A THANKFUL SAINT PAUL WROTE “as sorrowful, yet always rejoicing; as poor, yet making many rich; as having nothing, and yet possessing everything” – 2 Corinthians 5.20b-6.10

Aye! And may it be so of children, women and men of goodwill everywhere – at the outset of the Church’s season of preparation for the Resurrection Days (to which all persons, within and without the Church, are invited) – the New Life Days, the New Love Days – the “more excellent ways”, everywhere, for everyone, every day …

Equally Anointed with the gift of Life by the Giver of all things – we’re all “the Body of Christ” – the “Christos” – the one anointed by the same gift of life’s breath as we are.

What a blessing (a “thankful happiness”) that “Christening” seen in this light is a gift God has already extended to every living soul on earth and in heaven. And the more we see something of Christ-ness – of an equal-anointed-ness – in all people, everywhere, the more clearly our sight of Heaven takes shape before our not very long ago blinded eyes …

THIS is Gospel! This is “good news” – well worth spending 40 days (or all eternity) “in the wilderness” (dictionary definitions speak of “wilderness” as “places as yet unspoiled by the interference of men”) – to reflect upon.

“… as sorrowful, yet always rejoicing; as poor, yet making many rich; as having nothing, and yet possessing everything”

Reflecting upon some of the religious debacles of the last weeks and months and years and centuries, my belief that the Church is not at liberty to withhold “prayer” or “blessing” from anyone, anywhere, has become an increasingly deep source of comfort to me.  Human persons are called equally to celebrate and to announce, to sacra-ment or “give holy thought to” something / some One that’s already there

It’s God the ever generous giver who has blessed and continues to bless – and, being God, is able, and has always been able, to bypass the services of mere religious representatives.

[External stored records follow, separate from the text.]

Computed values

compound; symmetry; case; theory; result
K2BaMgP2O8; P-3m1; Bi substituting for P, 1 in 6; r²SCAN; "cell parameter a 5.536 Å; c-axis lattice parameter 7.296 Å; average of the 4 shortest interatomic distances from the doping site 1.969 Å; volume change per atom 5.015 %"
Ti4C3Sb; P63/mmc; P dopant on a C site (site 1 of 2), P doping level: 5.56%; r²SCAN; "cell parameter a 3.174 Å; c-axis lattice parameter 23.31 Å; average of the 6 shortest interatomic distances from the doping site 2.349 Å; volume change per atom 1.973 %"
Cd3Sn4HgTe8; C2/m; -; r²SCAN; "cell parameter a 15.11 Å; lattice parameter b 8.843 Å; c-axis lattice parameter 7.656 Å"
Cu3Au-type PtNi3; -; Ca dopant on a Ni site, 1/24 substitution; GGA-PBEsol; "cell parameter a 3.636 Å; average of the 12 shortest interatomic distances from the doping site 2.676 Å; volume change per atom 2.950 %"
K2HfNbO6; Fm-3m; Ba substituting for K, 1 in 8; r²SCAN; "cell parameter a 8.157 Å; average of the 12 shortest interatomic distances from the doping site 2.853 Å; volume change per atom 0.458 %"
cobalt nickel arsenide Co2Ni3As2; Ibam; -; r²SCAN; "cell parameter a 5.593 Å; lattice parameter b 11.08 Å; c-axis lattice parameter 5.184 Å; theoretical density 9.172 g/cc; mean distance to the closest neighbouring atom 2.317 Å; minimum distance between any two atoms 2.298 Å"
lanthanum rhodium silver antimonide La2Rh4AgSb3; P-4m2; Sr dopant on a La site, 1/8 substitution; r²SCAN; "cell parameter a 4.402 Å; c-axis lattice parameter 10.99 Å; average of the 16 shortest interatomic distances from the doping site 3.449 Å; volume change per atom 0.142 %"
Ti-Ru-Pt-Al compound TiRuPtAl; P4mm; Nb dopant on a Ti site, 1/8 substitution; r²SCAN; "cell parameter a 3.154 Å; c-axis lattice parameter 5.851 Å; average of the 14 shortest interatomic distances from the doping site 2.868 Å; volume change per atom 0.764 %"
beta-FeB4O7; -; Mn dopant on a Fe site, 1/4 substitution; r²SCAN; "cell parameter a 10.84 Å; lattice parameter b 6.582 Å; c-axis lattice parameter 5.183 Å; average of the 5 shortest interatomic distances from the doping site 2.107 Å; volume change per atom 0.416 %"
Nb-Pd-Zn compound NbPd5Zn; P4/mmm; Li dopant on a Zn site, 1/4 substitution; r²SCAN; "cell parameter a 3.981 Å; c-axis lattice parameter 6.864 Å; average of the 8 shortest interatomic distances from the doping site 2.509 Å; volume change per atom -0.656 %"
A15 Mo3Ge; Pm-3n; Ta substituting for Ge, 1 in 8; r²SCAN; "cell parameter a 4.956 Å; average of the 12 shortest interatomic distances from the doping site 2.807 Å; volume change per atom 1.340 %"
La-Y-Pt compound La3YPt8; Cm; Cu dopant on a Pt site (site 1 of 4), 1/24 substitution; r²SCAN; "cell parameter a 9.550 Å; lattice parameter b 5.511 Å; c-axis lattice parameter 9.460 Å; average of the 6 shortest interatomic distances from the doping site 2.641 Å; volume change per atom -0.411 %"
CaIrSn; P31m; -; r²SCAN; "cell parameter a 7.181 Å; c-axis lattice parameter 4.311 Å"
Ta-Pt compound Ta8Pt; Fmmm; Zr dopant on a Ta site (next to 8 Ta), 1/32 substitution; r²SCAN; "cell parameter a 4.677 Å; lattice parameter b 9.917 Å; c-axis lattice parameter 13.72 Å; average of the 8 shortest interatomic distances from the doping site 2.876 Å; volume change per atom 0.543 %"
Cu2SiSe3; Cmc21; Bi dopant on a Si site, 1/6 substitution; r²SCAN; "cell parameter a 11.61 Å; lattice parameter b 6.731 Å; c-axis lattice parameter 6.547 Å; average of the 4 shortest interatomic distances from the doping site 2.756 Å; volume change per atom 3.032 %"
scandium chromium carbide Sc2CrC2; C2/m; Nb dopant on a Sc site (4-fold site), 1/12 substitution; r²SCAN; "cell parameter a 10.18 Å; lattice parameter b 4.680 Å; c-axis lattice parameter 6.198 Å; average of the 4 shortest interatomic distances from the doping site 2.205 Å; volume change per atom -1.408 %"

It’s God who is able to bless, to inspire (breathe in and out of), to anoint and to raise up the very stuff of redemption in places unspoiled by mere mortal interference. And so may God be praised in the love and the laughter, the liturgies and the languages of the whole earth’s anointed peoples …

What is the work of any “redeemer” if not to call all people, everywhere, home to our senses – to open our blind eyes and our deaf ears; to loosen-up our tight fists and our stubborn hearts? What the work of the Holy Spirit of God, the Friend, the Counsellor, if not gently to open our eyes to our own bumptiousness, drawing out first embarrassed laughter and then full-bellied amusement, helping us to see the ridiculousness of our self-righteous pomposity and turn (repent) to quiet acknowledgement that “I have spoken words that I did not understand, and now I repent in dust and ashes” – Job 42.6

Blow the trumpet in Zion! sound the alarm on my holy mountain! - Joel 2.1 - and may the wilderness experience, which long ago formed Jesus of Nazareth, be proper “ministerial formation” for one and for all. So may this world’s peoples become eucharistic peoples – thankful, co-creating peoples, headed, homeward-bound, to Immortal Love, to the very Source of ruach in ‘adamah - humankind’s breath … to the Bread – the lehem, the understanding, the “holy communion” - of Life.